* Requirement 1 *
According to the email on ksh and UTF-8, how many code points long can one easily see emojis being?
* Requirement 2 *
List the email addresses that appear in the email on ksh and UTF-8, giving each one once.
* Requirement 3 *
Check each statement against the email on ksh and UTF-8, replying yes if it agrees or no if it does not, and quote the deciding words: (a) a grapheme cluster is always a single code point; (b) char in Java is 16 bit; (c) a wchar_t is the same thing as a grapheme cluster.

== Extract

Index | Thread | Search

From:
Omar Polo <op@omarpolo.com>
Subject:
Re: [REPOST] ksh: utf8 full width character support for emacs.c
To:
Christian Schulte <cs@schulte.it>
Cc:
tech@openbsd.org
Date:
Sun, 30 Mar 2025 20:37:06 +0200

Download raw body.

Thread
  • Christian Schulte:

    [REPOST] ksh: utf8 full width character support for emacs.c

  • Christian Schulte <cs@schulte.it> wrote:
    > Of course there are consequences. char in C has always and will always
    > correspond to a byte (8 bit). That's the root cause of the issue at
    > hand. Well. In Java char is 16 bit so it's suffering the same
    > limitations. There never has been a type in C reflecting a byte other
    > than char. But char stands for character, not byte. These days a
    > character in unicode is at least a 20 bit value.
    
    sorry for nitpicking, but no.  grapheme clusters (i.e. what a user
    percieves as a "character") can be more than one code point long.
    you can easily see emojis as long as ten code points.
    
    (just using emojis as a example, actual human languages make use of
    combining characters as well)
    
    > Regarding that
    > "setlocale" thing. There always has been an implicit setlocale from day
    > one making char to mean 7 bit US-ASCII, although it's historically an 8
    > bit value. So all those other encodings making use of that 8 bit
    > property, like iso8895 and such were always just a work around to
    > provide more than those ASCII characters. Just give up on that "a
    > char(acter) is a byte" invariant and accept that a char(acter) these
    > days is at least a 20 bit value. There is no drawback on e.g. shell
    > scripts containing unicode and such, if the shell would just give up on
    > that "a character is a byte" invariant, which it could by giving up on
    > char in favour of wchar_t.
    
    which i'm not sure it actually fixes anything, given that a wchar_t is
    not a grapheme cluster.
    
    ("anything" in the context of the thread, i.e. hitting the left arrow on
    the key and seeing the cursor skipping over a character rather than
    being stuck somewhere between the wchar_t LATIN SMALL LETTER A and the
    wchar_t COMBINING ACUTE ACCENT)

====
== Data to examine

{"formula": "YMnCr2Rh", "sg": "C2/m", "xc": "ML-r2SCAN meta-GGA", "small-sphere absorption in water over the 700–1350 nm range [μm²/μm³]": 4.60}
{"formula": "AlB4C4Li", "sg": "No. 12", "xc": "ML-r2SCAN meta-GGA", "density [g/cm³]": 2.22}
{"formula": "copper phosphide Cu3P11", "sg": "No. 8", "xc": "ML-r2SCAN meta-GGA", "maximum longitudinal piezoelectric stress coefficient [C/m²]": 0.21}
{"formula": "mercury zinc selenide HgZn4Se5", "sg": "No. 41", "xc": "ML-r²SCAN+rVV10 and r²SCAN", "hole-polaron mass m_pol [m_e]": 0.68}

Neural-network predictions for real and hypothetical materials (not simulated directly)

Compound & Space group & System & Theory & Remark & Result \\
\hline
Cu5Na4Cl & P1 & - & ML-r2SCAN+U+rVV10 & - & bulk modulus 35.1 GPa \\
Pt(111) on WB(112) (α-MoB structure) & - & - & ML-r2SCAN+rVV10 & this method failed a lab check & work of separation 4.37 J m-2 \\
Nb$_{3}$RhSe$_{8}$ (2L) & - & - & ML-r2SCAN+rVV10 & this method failed a lab check & work of separation 0.356 J m-2 \\
a-La-Hf-Si-O-N (cation ratio La:Hf:Si = 57:31:12, N/(N+O) = 0.42) & - & - & ML-r2SCAN with HSE06's shift & a learned potential made the glass; this method failed a lab check & estimated Tauc optical gap 3.32 eV \\
C$_{24}$H$_{26}$N$_{4}$S$_{2}$ & P$\bar{1}$ & - & ML-r2SCAN+rVV10 & - & electron effective mass 4.8 m_e \\
LaYAu3 & Cmcm & (010) surface & ML-RPBE & - & RPBE-calculated hydrogen adsorption energy ΔE_H* -0.15 eV \\
Sr$_{6}$Ca$_{2}$Ta$_{3}$PbO$_{18}$ & R3m & - & ML-DFT-r2SCAN & - & heat of formation -3.01 eV atom⁻¹ \\
Mo$_{2}$N/ZnTe(001) metal-semiconductor junction & - & - & ML-r2SCAN with HSE06 band edges & this method failed a lab check & barrier height Φ$_{Bn}$ 1.40 eV \\
Al$_{2}$Ni$_{2}$S$_{5}$ & R$\bar{3}$m & - & ML-r2SCAN+rVV10 & - & G 29.2 GPa \\
Mg2VN3 & C2/c & (110) surface, from the bulk band edges & ML-DFT-r2SCAN & - & VBM depth below vacuum 3.59 eV \\
PtGeSe(010) [Pca2$_{1}$] covered by NbRh$_{3}$(110) [Pm$\bar{3}$m] & - & - & ML-r2SCAN+rVV10 with HSE06 band edges & this method failed a lab check & barrier height Φ$_{Bn}$ 0.25 eV \\
Ba$_{5}$Bi$_{2}$Se$_{10}$(100) slab & Cc & from the bulk band edges & ML-DFT-r2SCAN & - & VBM depth below vacuum 4.62 eV \\
monolayer WSi2N4 on Td-MoTe2 & - & - & ML-r2SCAN+rVV10 with HSE06 band edges & this method failed a lab check & barrier height Φ$_{Bn}$ 1.68 eV \\
MgMnSnS$_{4}$ & I$\bar{4}$m2 & - & ML-r2SCAN+rVV10 & - & bulk modulus 54 GPa \\
Rb$_{2}$Y$_{2}$HfSe$_{6}$ & C2/m & - & ML-DFT-HSE06 & - & estimated energy gap 2.45 eV \\
NaCl(110) [Fm$\bar{3}$m] on La$_{2}$Pd$_{2}$O$_{5}$(100) [P4$_{2}$/m] & - & - & ML-r2SCAN+rVV10 & this method failed a lab check & work of separation 0.82 J m-2 \\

====

* Task output 1 *
As long as ten code points.

* Task output 2 *
op@omarpolo.com
cs@schulte.it
tech@openbsd.org

* Task output 3 *
(a) No: "can be more than one code point long"
(b) Yes: "In Java char is 16 bit"
(c) No: "not a grapheme cluster"